Still, she’s putting on the reception with some style, eh?

*Width, height, depth, time, sweaty grunting.


  1. Have enjoyed the games so far, and London has been a classy host.

    I don't get too excited about athletes from my country. Saw Michael Phelps regularly at the Bellagio earlier this year and remember thinking as I stood next to him waiting to squeeze my way back to the poker table 'Here's one of the greatest olympians of all time. Meh.'

    Was glad to see Uchimura kick ass for the gold, but the announcers going on about how beautiful Japanese gymnastics is really gave me the shits...

    1. I used to watch Sumo in Hawaii via cable T.V. cuz the Hawaiians were doing damage and the last matches between Taka and Akebono sound like the ...every other event from variety show obstacle courses to ping pong matches to epic sumo battles.

      I had to turn of the T.V. cuz the fucking announcer was screaming like ping pong points were walk off homeruns in game 7's......fucking amazing.

      Glad I didn't realize this backin the Sumo days.

    2. Billy - I've met a few pro athletes and they're a lot like any other profession; some are very grounded and some are dicks.

      I think, especially for the bigger sports, it's easy for punters to forget that for many pros it's just a job. Which kind of punctures the magic a bit, I know. Errm...

      Five golds for Team GB yesterday! Woohoo!

    3. Chris - The best way to deal with shitty TV commentary for live events used to be to turn down the TV and listen to the radio. But now (in the UK at least) even the radio commentators spout nothing but incoherent, bombastic horseshit.

      Apparently some digital services offer a 'crowd noise only' option, which really appeals, I have to say. And even then it'd be hard to get too excited about the ping pong.

  2. During the last Olympics, my son's stupid friend Ben bet that he'd make the Taekwondo team for the Olympics after this one. Note: stupid Ben has never even done Taekwondo, ever! He just thought it'd be easy to make the Australian team. My son stands to win about $500. It's true, dudes always think they have a shot at it.

    1. Consider yourself lucky he only has one stupid friend. That said, there's always stories like this, which makes me regret the passing of time even more...

  3. Ummm, woman here who has had fantasies about being an Olympic athlete, and I have never, ever, been good at sport. Does this mean I am in touch with my masculine side... hmm.

    I think London gets bonus points for the monarch pretending to jump out of a helicopter. Can't imagine the Emperor being involved in something like that in Tokyo. Nice touch.

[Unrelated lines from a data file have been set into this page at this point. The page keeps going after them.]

Within r2SCAN+U, NiAmAtO6 (space group P312) is found to have a magnetic moment per atom of 0.67 μ_B/atom.

Within DFT-r2SCAN, monoclinic Pu6P5Cl (space group C2/m, No. 12) is found to have a magnetic moment per atom of 0.00 μ_B/atom.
According to r2SCAN meta-GGA, rhombohedral Sc3Ga2Al2N7 (space group R-3m) has a hole eff. mass (directional harmonic avg.) of 0.582 m_e.
According to r2SCAN+D3(BJ)-ATM, hexagonal SrMgOTe (space group P63mc) has a formation enthalpy of -2.1 eV per atom.
At the MS1 level, cubic MgTiRhGa (space group F-43m) shows a hole eff. mass (directional harmonic avg.) of 0.824 m_e.
According to DFT (PBEsol), Sr2CdSb2 (space group Cmc21) (-1% uniaxial strain along [001]) has an E_strain of 0.222 meV per atom and a uniaxial stress (tension positive) of -0.222 GPa.
At the DFT (PBEsol) level, LiCo2Si (space group Fm-3m) shows a min. optical phonon freq. at Γ (imag. as negative) of 259.2 1/cm.
At the DFT-LDA level, hexagonal RbAgS (space group P63/mmc) shows a min. optical phonon freq. at Γ (imag. as negative) of 53.70 1/cm.
At the HSE06 hybrid DFT level, trigonal RbZnGaBr6 (space group P312) shows a calculated Eg^dir of 3.759 eV, an isotropic shear modulus μ (Hill approximation) of 6.47 GPa, a Hill Young's modulus EH of 17.11 GPa, an elastic constant C11 of 35.82 GPa, an elastic constant C12 of 17.24 GPa and an elastic constant C13 of 8.95 GPa.
According to r2SCAN meta-GGA, tetragonal YScIn2N4 (space group P4mm) (uniaxial [001] strain of -3%) has a cell parameter a of 3.374 angstrom, a unit-cell parameter c of 9.001 angstrom, a mass density of 6.799 g/cm3, an average nearest-neighbor distance ⟨dNN⟩ of 2.208 angstrom, a distance from nitrogen to the closest atom in its first coordination shell of 2.166 angstrom and a maximum distance from N to its first-shell neighbors of 2.387 angstrom.
According to HSEsol, monoclinic AuSnIn2 (space group Pm) (remark: doubtful: it relaxed to a cell whose proportions differ from the given one's by over 8%) has a volume of 24 Å^3/atom.
According to rVV10, triclinic Hf3Se2S3Te (space group P1) has a volume of 26 Å^3/atom.
According to HSE06 hybrid DFT, rhombohedral KInO2 (space group R-3m) (remark: without LO-TO splitting) has an ω_max(Γ) of 495 1/cm.
At the HISS level, rhombohedral MgGe3S2Se2 (space group R-3m) shows a calculated bandgap energy of 1.0 eV.
At the DFT (PBEsol) level, Cd3ZnTe4 (space group R3m) shows an electron band mass of 0.06 m_e.
According to HSE06 hybrid DFT, hexagonal Ti6RuTe2 (space group P-62m) has a calculated bandgap energy of 0.0 eV.
At the BEEF-vdW level, Sr2AgAl (space group Amm2) shows a density of states within about 0.2 eV of the Fermi energy of 0.868 states/eV per atom and a mean magnitude of the group velocity on the Fermi surface of 3.897 10⁵ m/s.
According to MACE-MPA-0+D3(BJ) (machine-learned potential), chalcopyrite AgAlTe2 ((110)-plane biaxial strain: -1.6%) has an E_strain of 3.195 meV per atom and a mean in-plane stress σ∥ (positive = tensile) of -1.051 GPa.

    1. Heh. It's not an exclusive male fantasy, to be sure, but I do think it's more universal in guys than women. Still, being in touch with all your sides can only be a good thing, eh?

      I doubt many brits could have imagined Liz bombing out of a chopper either. Makes you wonder what Japan'd do if they did get 2020. Hell, then I might finally be in the same country, for once.

      Thanks for stopping by and commenting.